## READING PASSAGE

________________________

Bugzilla – Bug 14462
unzip() doesn't create directories properly
Last modified: 2014-02-16 11:42:54 UTC
The unzip() function (tested in 2.12.0 and 2.11.1) doesn't seem to be creating nested directories properly when extracting. Here's a simple test case:
In the shell:
[/tmp] % mkdir -p foo/bar/baz
[/tmp] % echo "hi mom" > foo/bar/baz/file.txt
[/tmp] % zip zipfile foo/bar/baz/file.txt
adding: foo/bar/baz/file.txt (stored 0%)
[/tmp] % rm -rf foo
> unzip("/tmp/zipfile.zip", "foo/bar/baz/file.txt")
Error in unzip("/tmp/zipfile.zip", "foo/bar/baz/file.txt") :
cannot open file './foo/bar/baz/file.txt': No such file or directory
> unzip("/tmp/zipfile.zip", "foo/bar/baz/file.txt", exdir="/tmp")
Error in unzip("/tmp/zipfile.zip", "foo/bar/baz/file.txt", exdir = "/tmp") :
cannot open file '/tmp/foo/bar/baz/file.txt': No such file or directory
By contrast, if I create the directory path manually, it succeeds:
> dir.create("/tmp/foo/bar/baz", recursive=TRUE)
> (unzip("/tmp/zipfile.zip", "foo/bar/baz/file.txt", exdir="/tmp"))
By way of support for why this behavior is undesirable - when unzipping a zip archive, the directory structure inside the archive is typically unknown. One could in theory use a workaround in which one queries the zip archive for all its file names, then iterates through them creating their dirname() directories, and then unzipping each from the archive. But obviously that's not a very convenient workaround.
Additionally, by way of support for why this is important - the 'ff' package uses zip as its underlying storage format, and since the built-in unzip() function doesn't work as expected, it still uses stuff like
system(paste('unzip -Z -1 "', zipfile, '"', sep=""), intern=TRUE), and manually inspects the system output to get the extracted file names, etc. Not ideal.
If the zip() and unzip() functions were updated to handle large files ( see http://sourceforge.net/projects/infozip/files/ ), then the 'zip' format is actually a surprisingly good way to manage large archive files of data, since it can access/extract individual members without seeking across the entire data file (something .tar.gz can't offer).
The third-party code used did not support zipfiles which did not contain all the appropriate directory entries, but this was patched in 2002 to create a single missing leading directory for a file entry -- this example has three. It is unclear if such zipfiles are really valid, and R only contains an internal unzip() for use on Windows, in particular to unpack Windows binary packages.
system() can always be used for an external zip or unzip utility: we will never try to duplicate all their functionality, such as support for > 2GB files. But we cannot assume that all Windows boxes have unzip.exe.
R 2.12.1 patched will shortly create more missing leading directories, including from directory entries in the file.
Thanks Brian. Glad to hear this particular issue will be resolved soon.
I do think it's prudent to improve unzip() to be functional on all [reasonable] platforms, including large-file support, but that's probably a discussion for a mailing list instead of a bug tracker.
(spam comment removed)

________________________

## EXERCISE AIM
Use the bug report about unzip() to answer these short questions.
1. In which two versions was the unzip() function tested?
2. Which package uses zip as its underlying storage format?
3. In what year was the third-party code patched to create a single missing leading directory for a file entry?

## DATA PROVIDED
________________________

rhombohedral Zn2BiTlCl8 (space group #148) was studied in r2SCAN+rVV10 shifted to the HSE06 gap, where its direct absorption onset at α = 1 μm⁻¹ equals 4.56 eV, its calculated onset energy in excess of the band gap E_g equals 0.12 eV, its direct absorption onset at α = 10 μm⁻¹ equals 4.80 eV, its α at 589 nm (direct transitions only) equals 0.00 per μm and its ideal solar cell efficiency η (thickness L = 0.5 μm, direct absorption) equals 0.0 %. monoclinic C6H8Cl2N2Pt (space group #13) was studied in r2SCAN+rVV10 shifted to the HSE06 gap, where its direct absorption onset at α = 1 μm⁻¹ equals 3.58 eV, its calculated onset energy in excess of the band gap E_g equals 0.65 eV, its direct absorption onset at α = 10 μm⁻¹ equals 4.97 eV, its α at 589 nm (direct transitions only) equals 0.00 per μm and its ideal solar cell efficiency η (thickness L = 0.5 μm, direct absorption) equals 1.0 %. orthorhombic LiNa2KBr4 (space group #63) was studied in r2SCAN+rVV10 shifted to the HSE06 gap, where its direct absorption onset at α = 1 μm⁻¹ equals 5.59 eV, its calculated onset energy in excess of the band gap E_g equals 0.09 eV, its direct absorption onset at α = 10 μm⁻¹ equals 6.39 eV, its α at 589 nm (direct transitions only) equals 0.00 per μm and its ideal solar cell efficiency η (thickness L = 0.5 μm, direct absorption) equals 0.0 %. Within r2SCAN+U shifted to the HSE06 gap, monoclinic Na2Mn(SeO4)2·2H2O (space group #14) is found to have a direct absorption onset at α = 1 μm⁻¹ of 4.89 eV, a calculated onset energy in excess of the band gap E_g of 0.80 eV, a direct absorption onset at α = 10 μm⁻¹ of 5.47 eV, an α at 589 nm (direct transitions only) of 0.00 per μm and an ideal solar cell efficiency η (thickness L = 0.5 μm, direct absorption) of 0.0 %. Within r2SCAN+rVV10 shifted to the HSE06 gap, orthorhombic ZrAg2Fr2Se4 (space group #21) is found to have a direct absorption onset at α = 1 μm⁻¹ of 3.09 eV, a calculated onset energy in excess of the band gap E_g of 0.46 eV, a direct absorption onset at α = 10 μm⁻¹ of 3.41 eV, an α at 589 nm (direct transitions only) of 0.00 per μm and an ideal solar cell efficiency η (thickness L = 0.5 μm, direct absorption) of 3.2 %. Within r2SCAN+rVV10 shifted to the HSE06 gap, orthorhombic MoCuTeO6 (space group #18) is found to have a direct absorption onset at α = 1 μm⁻¹ of 3.62 eV, a calculated onset energy in excess of the band gap E_g of 0.11 eV, a direct absorption onset at α = 10 μm⁻¹ of 3.85 eV, an α at 589 nm (direct transitions only) of 0.00 per μm and an ideal solar cell efficiency η (thickness L = 0.5 μm, direct absorption) of 0.8 %. rhombohedral PtO2 (space group #166) was studied in r2SCAN+rVV10 shifted to the HSE06 gap, where its direct absorption onset at α = 1 μm⁻¹ equals 3.62 eV, its calculated onset energy in excess of the band gap E_g equals 0.49 eV, its direct absorption onset at α = 10 μm⁻¹ equals 3.98 eV, its α at 589 nm (direct transitions only) equals 0.00 per μm and its ideal solar cell efficiency η (thickness L = 0.5 μm, direct absorption) equals 0.7 %. monoclinic C13H14N2O2S (space group #4) was studied in r2SCAN+rVV10 shifted to the HSE06 gap, where its direct absorption onset at α = 1 μm⁻¹ equals 4.23 eV, its calculated onset energy in excess of the band gap E_g equals 0.05 eV, its direct absorption onset at α = 10 μm⁻¹ equals 4.32 eV, its α at 589 nm (direct transitions only) equals 0.00 per μm and its ideal solar cell efficiency η (thickness L = 0.5 μm, direct absorption) equals 0.0 %. triclinic C14H12Br4 (space group #2) was studied in r2SCAN+rVV10 shifted to the HSE06 gap, where its direct absorption onset at α = 1 μm⁻¹ equals 3.45 eV, its calculated onset energy in excess of the band gap E_g equals 0.31 eV, its direct absorption onset at α = 10 μm⁻¹ equals 3.51 eV, its α at 589 nm (direct transitions only) equals 0.00 per μm and its ideal solar cell efficiency η (thickness L = 0.5 μm, direct absorption) equals 1.3 %. monoclinic Mn2ZnCuBa2F14 (space group #15) was studied in r2SCAN+U shifted to the HSE06 gap, where its direct absorption onset at α = 1 μm⁻¹ equals 3.74 eV, its calculated onset energy in excess of the band gap E_g equals 0.01 eV, its direct absorption onset at α = 10 μm⁻¹ equals 4.25 eV, its α at 589 nm (direct transitions only) equals 0.00 per μm and its ideal solar cell efficiency η (thickness L = 0.5 μm, direct absorption) equals 0.4 %. Within r2SCAN+rVV10 shifted to the HSE06 gap, rhombohedral NpSc3Rb3S8 (space group #166) is found to have a direct absorption onset at α = 1 μm⁻¹ of 3.43 eV, a calculated onset energy in excess of the band gap E_g of 0.61 eV, a direct absorption onset at α = 10 μm⁻¹ of 4.15 eV, an α at 589 nm (direct transitions only) of 0.00 per μm and an ideal solar cell efficiency η (thickness L = 0.5 μm, direct absorption) of 1.5 %. CuFe2O4 (space group P4122) was studied in r2SCAN+U shifted to the HSE06 gap, where its direct absorption onset at α = 1 μm⁻¹ equals 3.46 eV, its calculated onset energy in excess of the band gap E_g equals 0.51 eV, its direct absorption onset at α = 10 μm⁻¹ equals 4.50 eV, its α at 589 nm (direct transitions only) equals 0.00 per μm and its ideal solar cell efficiency η (thickness L = 0.5 μm, direct absorption) equals 1.3 %. orthorhombic MnSrO2I (space group #63) was studied in r2SCAN+U shifted to the HSE06 gap, where its direct absorption onset at α = 1 μm⁻¹ equals 4.22 eV, its calculated onset energy in excess of the band gap E_g equals 0.65 eV, its direct absorption onset at α = 10 μm⁻¹ equals 4.95 eV, its α at 589 nm (direct transitions only) equals 0.00 per μm and its ideal solar cell efficiency η (thickness L = 0.5 μm, direct absorption) equals 0.4 %. Within r2SCAN shifted to the HSE06 gap, InNb3(PO4)6 (space group R3) is found to have a direct absorption onset at α = 1 μm⁻¹ of 4.64 eV, a calculated onset energy in excess of the band gap E_g of 0.03 eV, a direct absorption onset at α = 10 μm⁻¹ of 4.74 eV, an α at 589 nm (direct transitions only) of 0.00 per μm and an ideal solar cell efficiency η (thickness L = 0.5 μm, direct absorption) of 0.0 %. Within r2SCAN shifted to the HSE06 gap, tetragonal Cu2Te2O5Br2 (space group #81) is found to have a direct absorption onset at α = 1 μm⁻¹ of 2.93 eV, a calculated onset energy in excess of the band gap E_g of 0.12 eV, a direct absorption onset at α = 10 μm⁻¹ of 3.10 eV, an α at 589 nm (direct transitions only) of 0.00 per μm and an ideal solar cell efficiency η (thickness L = 0.5 μm, direct absorption) of 5.3 %. Within r2SCAN+U shifted to the HSE06 gap, tetragonal Mn4Y8Ba5O21 (space group #87) is found to have a direct absorption onset at α = 1 μm⁻¹ of 4.13 eV, a calculated onset energy in excess of the band gap E_g of 0.81 eV, a direct absorption onset at α = 10 μm⁻¹ of 5.50 eV, an α at 589 nm (direct transitions only) of 0.00 per μm and an ideal solar cell efficiency η (thickness L = 0.5 μm, direct absorption) of 0.4 %. tetragonal Li2Na3I3Br2 (space group #139) was studied in r2SCAN+rVV10 shifted to the HSE06 gap, where its direct absorption onset at α = 1 μm⁻¹ equals 4.76 eV, its calculated onset energy in excess of the band gap E_g equals 0.04 eV, its direct absorption onset at α = 10 μm⁻¹ equals 5.79 eV, its α at 589 nm (direct transitions only) equals 0.00 per μm and its ideal solar cell efficiency η (thickness L = 0.5 μm, direct absorption) equals 0.0 %. triclinic BiK3O4 (space group #2) was studied in r2SCAN shifted to the HSE06 gap, where its direct absorption onset at α = 1 μm⁻¹ equals 3.13 eV, its calculated onset energy in excess of the band gap E_g equals 0.21 eV, its direct absorption onset at α = 10 μm⁻¹ equals 3.70 eV, its α at 589 nm (direct transitions only) equals 0.00 per μm and its ideal solar cell efficiency η (thickness L = 0.5 μm, direct absorption) equals 3.7 %. monoclinic CeLaK2O4 (space group #10) was studied in r2SCAN+U shifted to the HSE06 gap, where its direct absorption onset at α = 1 μm⁻¹ equals 2.96 eV, its calculated onset energy in excess of the band gap E_g equals 0.17 eV, its direct absorption onset at α = 10 μm⁻¹ equals 6.09 eV, its α at 589 nm (direct transitions only) equals 0.00 per μm and its ideal solar cell efficiency η (thickness L = 0.5 μm, direct absorption) equals 4.8 %. rhombohedral RbUB2O6 (space group #148) was studied in r2SCAN+U shifted to the HSE06 gap, where its direct absorption onset at α = 1 μm⁻¹ equals 4.84 eV, its calculated onset energy in excess of the band gap E_g equals 0.81 eV, its direct absorption onset at α = 10 μm⁻¹ equals 4.98 eV, its α at 589 nm (direct transitions only) equals 0.00 per μm and its ideal solar cell efficiency η (thickness L = 0.5 μm, direct absorption) equals 0.0 %. AcH2Br (space group P-3m1) was studied in r2SCAN+rVV10 shifted to the HSE06 gap, where its direct absorption onset at α = 1 μm⁻¹ equals 4.31 eV, its calculated onset energy in excess of the band gap E_g equals 0.61 eV, its direct absorption onset at α = 10 μm⁻¹ equals 4.34 eV, its α at 589 nm (direct transitions only) equals 0.00 per μm and its ideal solar cell efficiency η (thickness L = 0.5 μm, direct absorption) equals 0.0 %. Within r2SCAN+rVV10 shifted to the HSE06 gap, orthorhombic C3H5N3O2 (space group #33) is found to have a direct absorption onset at α = 1 μm⁻¹ of 6.05 eV, a calculated onset energy in excess of the band gap E_g of 0.21 eV, a direct absorption onset at α = 10 μm⁻¹ of 6.07 eV, an α at 589 nm (direct transitions only) of 0.00 per μm and an ideal solar cell efficiency η (thickness L = 0.5 μm, direct absorption) of 0.0 %. Within r2SCAN shifted to the HSE06 gap, triclinic ReAcO4F2 (space group #1) is found to have a direct absorption onset at α = 1 μm⁻¹ of 5.83 eV, a calculated onset energy in excess of the band gap E_g of 0.05 eV, a direct absorption onset at α = 10 μm⁻¹ of 5.92 eV, an α at 589 nm (direct transitions only) of 0.00 per μm and an ideal solar cell efficiency η (thickness L = 0.5 μm, direct absorption) of 0.0 %. tetragonal C20H20CuF6N4P (space group #82) was studied in r2SCAN+rVV10 shifted to the HSE06 gap, where its direct absorption onset at α = 1 μm⁻¹ equals 3.32 eV, its calculated onset energy in excess of the band gap E_g equals 0.04 eV, its direct absorption onset at α = 10 μm⁻¹ equals 3.39 eV, its α at 589 nm (direct transitions only) equals 0.00 per μm and its ideal solar cell efficiency η (thickness L = 0.5 μm, direct absorption) equals 2.1 %. CsLiCaCl4 (space group P21/m) was studied in r2SCAN+rVV10 shifted to the HSE06 gap, where its direct absorption onset at α = 1 μm⁻¹ equals 6.65 eV, its calculated onset energy in excess of the band gap E_g equals 0.15 eV, its direct absorption onset at α = 10 μm⁻¹ equals 7.34 eV, its α at 589 nm (direct transitions only) equals 0.00 per μm and its ideal solar cell efficiency η (thickness L = 0.5 μm, direct absorption) equals 0.0 %. Within r2SCAN+rVV10 shifted to the HSE06 gap, tetragonal PbRbCsCl4 (space group #107) is found to have a direct absorption onset at α = 1 μm⁻¹ of 3.35 eV, a calculated onset energy in excess of the band gap E_g of 0.00 eV, a direct absorption onset at α = 10 μm⁻¹ of 3.89 eV, an α at 589 nm (direct transitions only) of 0.00 per μm and an ideal solar cell efficiency η (thickness L = 0.5 μm, direct absorption) of 2.0 %. Within r2SCAN shifted to the HSE06 gap, Lu2Ti2O7 (space group C2/m) is found to have a direct absorption onset at α = 1 μm⁻¹ of 5.60 eV, a calculated onset energy in excess of the band gap E_g of 0.04 eV, a direct absorption onset at α = 10 μm⁻¹ of 5.70 eV, an α at 589 nm (direct transitions only) of 0.00 per μm and an ideal solar cell efficiency η (thickness L = 0.5 μm, direct absorption) of 0.0 %. Within r2SCAN shifted to the HSE06 gap, tetragonal Gd4Na5Si4O16F (space group #82) is found to have a direct absorption onset at α = 1 μm⁻¹ of 6.57 eV, a calculated onset energy in excess of the band gap E_g of 0.06 eV, a direct absorption onset at α = 10 μm⁻¹ of 6.86 eV, an α at 589 nm (direct transitions only) of 0.00 per μm and an ideal solar cell efficiency η (thickness L = 0.5 μm, direct absorption) of 0.0 %. monoclinic PaLi2F7 (space group #15) was studied in r2SCAN shifted to the HSE06 gap + spin-orbit coupling, where its direct absorption onset at α = 1 μm⁻¹ equals 6.11 eV, its calculated onset energy in excess of the band gap E_g equals 0.00 eV, its direct absorption onset at α = 10 μm⁻¹ equals 6.30 eV, its α at 589 nm (direct transitions only) equals 0.00 per μm and its ideal solar cell efficiency η (thickness L = 0.5 μm, direct absorption) equals 0.0 %. trigonal Zn2BaF6 (space group #162) was studied in r2SCAN shifted to the HSE06 gap, where its direct absorption onset at α = 1 μm⁻¹ equals 8.04 eV, its calculated onset energy in excess of the band gap E_g equals 0.92 eV, its direct absorption onset at α = 10 μm⁻¹ equals 8.87 eV, its α at 589 nm (direct transitions only) equals 0.00 per μm and its ideal solar cell efficiency η (thickness L = 0.5 μm, direct absorption) equals 0.0 %. Within r2SCAN shifted to the HSE06 gap, monoclinic Ba3Sc2P4O16 (space group #14) is found to have a direct absorption onset at α = 1 μm⁻¹ of 6.88 eV, a calculated onset energy in excess of the band gap E_g of 0.07 eV, a direct absorption onset at α = 10 μm⁻¹ of 7.03 eV, an α at 589 nm (direct transitions only) of 0.00 per μm and an ideal solar cell efficiency η (thickness L = 0.5 μm, direct absorption) of 0.0 %. triclinic MnSO4 (space group #2) was studied in r2SCAN+U shifted to the HSE06 gap, where its direct absorption onset at α = 1 μm⁻¹ equals 5.53 eV, its calculated onset energy in excess of the band gap E_g equals 1.13 eV, its direct absorption onset at α = 10 μm⁻¹ equals 6.60 eV, its α at 589 nm (direct transitions only) equals 0.00 per μm and its ideal solar cell efficiency η (thickness L = 0.5 μm, direct absorption) equals 0.0 %.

________________________

## RESULT FOR THIS TASK
1. 2.12.0 and 2.11.1
2. The 'ff' package
3. 2002